The other day, President Trump uttered that the EU is nothing else than a vehicle for Germany interests. Then he came up defining the EU as a consortium. Latter is usually defined as an an ‘agreement, combination, or group (as of companies) formed to undertake an enterprise beyond the resources of any one member’ (Merriam-Webster). So, obviously the EU can’t be both. Defining it as a consortium is pretty close to the way political scientists think about the EU. Latter, however, would add that the distinct feature of the EU is the voluntary delegation of sovereignty from the nation-staste to the supranational institutions. This is usually not a defining element of a consortium, at least not in the way economists define a consortium. And yet, Trump shows instinct as indeed the EU seems to lose exactly its distinct feature. Rather than dealing in politically meaningful ways with the transfer of sovereignty from member states to the EU, the EU is preoccupied to return powers to the nation-states, see CETA, and to become a shell for fights between nation-states who want to follow-through with their national preferences.
It seems to be high time that the EU, as a start, stands and fights for its basic values, and all of them are based on human rights and democratic rights. To let it happen that governments like the ones in Poland and Hungary, to name only two, in systematic ways violate those principles without getting punished speaks in disfavour of the EU. That the EU accepts that Germany follows through with an economic policy that is only guided by national interests makes the EU to a unfair organization that provokes statements like the one from Trump that it is only a vehicle for german interests. Voters in Greece and in other countries of there European South may see this actually exactly the same way. That the EU accepts to give up its previously global leadership role in climate politics and overall in environmental policies – think Dieselgate and the influence of car lobbies – is a historical mistake, even though it may minimize internal conflicts about the distribution of adjustment costs.
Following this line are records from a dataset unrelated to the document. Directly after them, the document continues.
Co2AgAl (P3m1) (-1% uniaxial strain along [1-100]) was studied in DFT-PBEsol, where its calculated E_g equals 0.00 eV.

BeTe (P42/mnm) (+2% uniaxial strain along [110]) was studied in HISS+SOC, where its calculated E_g equals 2.55 eV. In the lab, unstrained BeTe (zinc blende, F-43m) shows a band gap of 2.8 eV (300 K, indirect, optical reflection).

{"formula": "Al₄GaN₅", "sg": "I4/m", "case": "uniaxially strained by +0.5% along [001]", "xc": "DD-r²SCANH", "computed smallest direct gap [eV]": 5.883}
{"formula": "Ga₂NaLiS₄", "sg": "I4̄", "xc": "optB86b-vdW", "mean electron effective mass [electron masses]": 0.33}
{"formula": "GeSi₇", "sg": "I4̄2m", "case": "(001) plane strained biaxially by +3%", "xc": "HSE03", "computed smallest direct gap [eV]": 0.669}
{"formula": "CdCN₂", "sg": "R3̄m", "case": "uniaxially strained by -1.5% along [112̄0]", "xc": "HISS", "computed smallest direct gap [eV]": 4.343}
{"formula": "Pb₂SrBaO₆", "sg": "Imm2", "xc": "HSE", "computed smallest direct gap [eV]": 0.874}
{"formula": "La₂O₂Se", "sg": "I4/mmm", "xc": "GGA-PBEsol", "lowest optical phonon at the zone centre (negative if imaginary) [cm⁻¹]": 76.26, "mean lattice thermal conductivity at 300 K [W/(m K)]": 9.108, "lattice thermal conductivity across the c axis at 300 K [W/(m K)]": 11.31, "lattice thermal conductivity along the c axis at 300 K [W/(m K)]": 4.702, "mean lattice thermal conductivity at 300 K with a single isotope of each element [W/(m K)]": 9.284}
{"formula": "Y2ZnGa", "sg": "Immm", "xc": "r²SCAN", "volume [Å³ per atom]": 22.6}
{"formula": "Na6OTe2", "sg": "P-3m1", "xc": "GGA-PBEsol", "remark": "doubtful: two programs disagree under PBEsol", "lowest optical phonon at the zone centre (negative if imaginary) [cm⁻¹]": 40.10}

Calculations on Ta7Ir [Im-3m, #229] with vdW-DF-C09 yield a bulk modulus of 234 GPa. Calculations on Nb4SiC5 [R3m, #160] with LAK yield a density of states within about 0.2 eV of the Fermi level of 0.593 states/eV per atom. With DFT-PBEsol, we obtain for TaNbN2 [P-3m1, #164] (+0.75% (11-20) biaxial strain) a volume of 10.7 Å³ per atom. Calculations on In2AsSb [P-4m2, #115] with DFT-r2SCAN yield an energy relative to the R3m order of -4.109 meV/atom. With B3PW91, we obtain for Sr2AlBiO6 [I4/m, #87] a calculated band gap of 2.68 eV. With BEEF-vdW, we obtain for AgCu2I4 [P-42m, #111] (P = 1 GPa) a volume of 33.2 Å³ per atom. Calculations on Tl2PdHg2Cl8 [C2/m, #12] with PET-OMat-S (machine-learned potential) (remark: doubtful: it includes the strain energy of another functional's geometry) yield a formation energy of -0.88 eV per atom. Calculations on CaBi2ZrO6 [R3, #146] with r²SCANh yield a calculated band gap of 4.33 eV. Calculations on InSnBi [Pnma] (+1% biaxial strain in the (010) plane) with DFT-r2SCAN yield a longest distance from Bi to its first shell of neighbours of 3.946 Å. With r²SCAN+D3(BJ), we obtain for Ta3TeSe5 [Cm] a volume of 22.8 Å³ per atom. Calculations on α-cristobalite germania (-1.6% strain applied along the [110] axis) with DFT (LDA) yield a volume of 13.6 Å³ per atom. Experiment gives unstrained GeO2 (P42/mnm) a volume of 9.21 Å³/atom (diffraction). Calculations on FePdS2 [P-6m2, #187] with DFT-r2SCAN yield an elastic constant C12 of 49.24 GPa, an elastic constant C13 of 57.25 GPa, an elastic constant C33 of 388.6 GPa, an elastic constant C44 of 26.84 GPa, a largest spin moment on one atom of 2.581 μB and a Poisson's ratio (Hill average) of 0.306.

Simulation summary

In3GaAs4 [P-43m] (on the lattice of In3GaSb4) was studied in optB88-vdW, where its computed energy gap equals 0.00 eV. When unstrained In0.75Ga0.25As (alloy, F-43m) is measured, the band gap is 0.57 eV (12 K, band-to-band photoluminescence peak). ordered InOCl0.5Br0.5 [Pmm2, no. 25] was studied in r2SCAN+D3(BJ), where its V/N equals 20.4 A^3/atom. Within v2-sregTM, HfO2 [P42/nmc] (+3% biaxial strain in the (110) plane, other dimensions held) is found to have a computed energy gap of 4.72 eV. In experiments on unstrained HfO2 (P21/c), the band gap is 5.9 eV. Within PBEsol, VAuO3 [Cm, no. 8] is found to have an electron band mass of 1.18 m0. Within r2SCAN, AuNa4Br2Cl [P2/m, no. 10] is found to have a computed energy gap of 2.82 eV. Ag3Cu3O2 [P1, no. 1] was studied in PBEsol, where its V/N equals 12.7 A^3/atom. Within LDA, Cs2Ba2AsSb [P4mm] is found to have a hole eff. mass (directional harmonic avg.) of 0.788 m0. PtRhRuV [Pmmm, no. 47] was studied in PBEsol, where its heat of formation equals -0.38 eV/atom. PbTe [P21/m, no. 11] (P = 1.5 GPa) was studied in PBEsol (remark: doubtful), where its mean high-frequency relative permittivity equals 32.27 and its long-wavelength refractive index n∞ averaged over polarisation directions equals 5.681. Measurements on PbTe (Fm-3m) at ambient pressure find an electronic permittivity of 33 (300 K). Measurements on PbTe (rock salt, Fm-3m) at ambient pressure find a refractive index of 5.7 (300 K). Within HLE16, Ca3S2Se [P-3m1, no. 164] is found to have a computed minimum vertical band gap of 3.702 eV. Rh2MgYGe2 [P-3m1, no. 164] was studied in PBEsol, where its bulk modulus B equals 117 GPa. Within evGW0@r2SCAN, K3Sr3P2Sb [P-62m] is found to have a computed minimum vertical band gap of 1.325 eV. Within r2SCAN, LaIr3Ni2 [P6/mmm] is found to have a N(E) within ~0.2 eV of EF of 0.815 states/eV per atom, a Drude plasma energy ħω_p averaged over directions of 4.782 eV, a bare in-plane plasma frequency ωp,ab of 4.992 eV, an ωp ∥ c of 4.330 eV, a directionally averaged resistivity–mean free path product of 9.706 10⁻¹⁶ Ω m² and a basal-plane ρλ of 9.102 10⁻¹⁶ Ω m². Cu2CdSiTe4 [I-42m] (on the lattice of Cu2ZnSiTe4) was studied in SCAN, where its computed energy gap equals 0.75 eV. TiSe2I2 [C2/m, no. 12] was studied in PET-OMat-S+D3(BJ) (machine-learned potential), where its bulk modulus B equals 20 GPa. CoVZr [Imma, no. 74] was studied in MACE-MPA-0 (machine-learned potential), where its heat of formation equals -0.24 eV/atom.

Some commentators make the case that the Trump Presidency opens a window of opportunity for the EU to regain lost territory. This window exists, indeed. Unfortunately, the EU is extremely bad prepared to make use of the opportunity. The lack of vision and the destruction of a truly European narrative has started before the Juncker tenure but since has even got worse. Renewal probably will not come from within. The incentives for business as usual are too attractive that civil servants, not to speak from the political representatives sent by the members states, would be interested to engage in truly forward-looking policies. Managing the status quo is much too much appreciated by the institution, and risk aversion the attitude of the day. Who would have though that sixty years ago?